Exercise description - Where the listing below has a line with "At the PBEsol+D3(BJ)", write out exactly that line and every line after it, stopping after the line with "According to HSE12s, GaAgZr4".

*** Opening Excerpted records ***

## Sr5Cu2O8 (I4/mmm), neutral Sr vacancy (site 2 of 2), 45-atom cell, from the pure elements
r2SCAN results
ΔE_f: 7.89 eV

*** Closing Excerpted records ***
*** Opening Excerpted records ***

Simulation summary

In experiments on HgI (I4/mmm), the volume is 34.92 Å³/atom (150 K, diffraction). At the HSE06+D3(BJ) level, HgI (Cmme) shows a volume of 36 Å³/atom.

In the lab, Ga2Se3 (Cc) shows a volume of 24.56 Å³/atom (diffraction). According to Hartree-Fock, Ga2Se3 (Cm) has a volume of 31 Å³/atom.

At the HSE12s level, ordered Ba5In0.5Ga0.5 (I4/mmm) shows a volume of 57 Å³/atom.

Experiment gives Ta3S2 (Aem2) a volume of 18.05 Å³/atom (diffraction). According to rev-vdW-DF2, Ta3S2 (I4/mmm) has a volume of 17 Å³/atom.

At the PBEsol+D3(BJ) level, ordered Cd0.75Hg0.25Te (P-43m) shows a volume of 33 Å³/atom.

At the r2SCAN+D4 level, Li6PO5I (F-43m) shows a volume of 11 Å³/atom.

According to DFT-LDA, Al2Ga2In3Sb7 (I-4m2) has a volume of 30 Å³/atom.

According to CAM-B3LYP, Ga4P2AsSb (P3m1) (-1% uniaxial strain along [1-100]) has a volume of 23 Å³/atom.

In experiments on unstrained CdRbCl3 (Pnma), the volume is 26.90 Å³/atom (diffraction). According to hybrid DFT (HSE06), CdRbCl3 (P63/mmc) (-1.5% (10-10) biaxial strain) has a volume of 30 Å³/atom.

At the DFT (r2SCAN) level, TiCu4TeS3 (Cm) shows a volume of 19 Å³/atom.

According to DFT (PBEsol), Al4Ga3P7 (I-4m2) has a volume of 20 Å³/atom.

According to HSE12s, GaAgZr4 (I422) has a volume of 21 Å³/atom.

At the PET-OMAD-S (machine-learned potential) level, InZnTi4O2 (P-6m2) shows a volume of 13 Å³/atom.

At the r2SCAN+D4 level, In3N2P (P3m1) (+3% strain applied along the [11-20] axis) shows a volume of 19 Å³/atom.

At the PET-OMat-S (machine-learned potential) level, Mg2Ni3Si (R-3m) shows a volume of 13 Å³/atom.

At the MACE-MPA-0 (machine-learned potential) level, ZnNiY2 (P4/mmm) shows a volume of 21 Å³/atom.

*** Closing Excerpted records ***
*** Opening Excerpted records ***

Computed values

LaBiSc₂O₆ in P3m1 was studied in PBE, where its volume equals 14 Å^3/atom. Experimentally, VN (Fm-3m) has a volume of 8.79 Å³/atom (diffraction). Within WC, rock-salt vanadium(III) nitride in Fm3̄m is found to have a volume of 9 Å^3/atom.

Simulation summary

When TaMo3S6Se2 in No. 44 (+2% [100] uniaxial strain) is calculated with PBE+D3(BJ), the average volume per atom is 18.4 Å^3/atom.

*** Closing Excerpted records ***

Response to the task -
At the PBEsol+D3(BJ) level, ordered Cd0.75Hg0.25Te (P-43m) shows a volume of 33 Å³/atom.

At the r2SCAN+D4 level, Li6PO5I (F-43m) shows a volume of 11 Å³/atom.

According to DFT-LDA, Al2Ga2In3Sb7 (I-4m2) has a volume of 30 Å³/atom.

According to CAM-B3LYP, Ga4P2AsSb (P3m1) (-1% uniaxial strain along [1-100]) has a volume of 23 Å³/atom.

In experiments on unstrained CdRbCl3 (Pnma), the volume is 26.90 Å³/atom (diffraction). According to hybrid DFT (HSE06), CdRbCl3 (P63/mmc) (-1.5% (10-10) biaxial strain) has a volume of 30 Å³/atom.

At the DFT (r2SCAN) level, TiCu4TeS3 (Cm) shows a volume of 19 Å³/atom.

According to DFT (PBEsol), Al4Ga3P7 (I-4m2) has a volume of 20 Å³/atom.

According to HSE12s, GaAgZr4 (I422) has a volume of 21 Å³/atom.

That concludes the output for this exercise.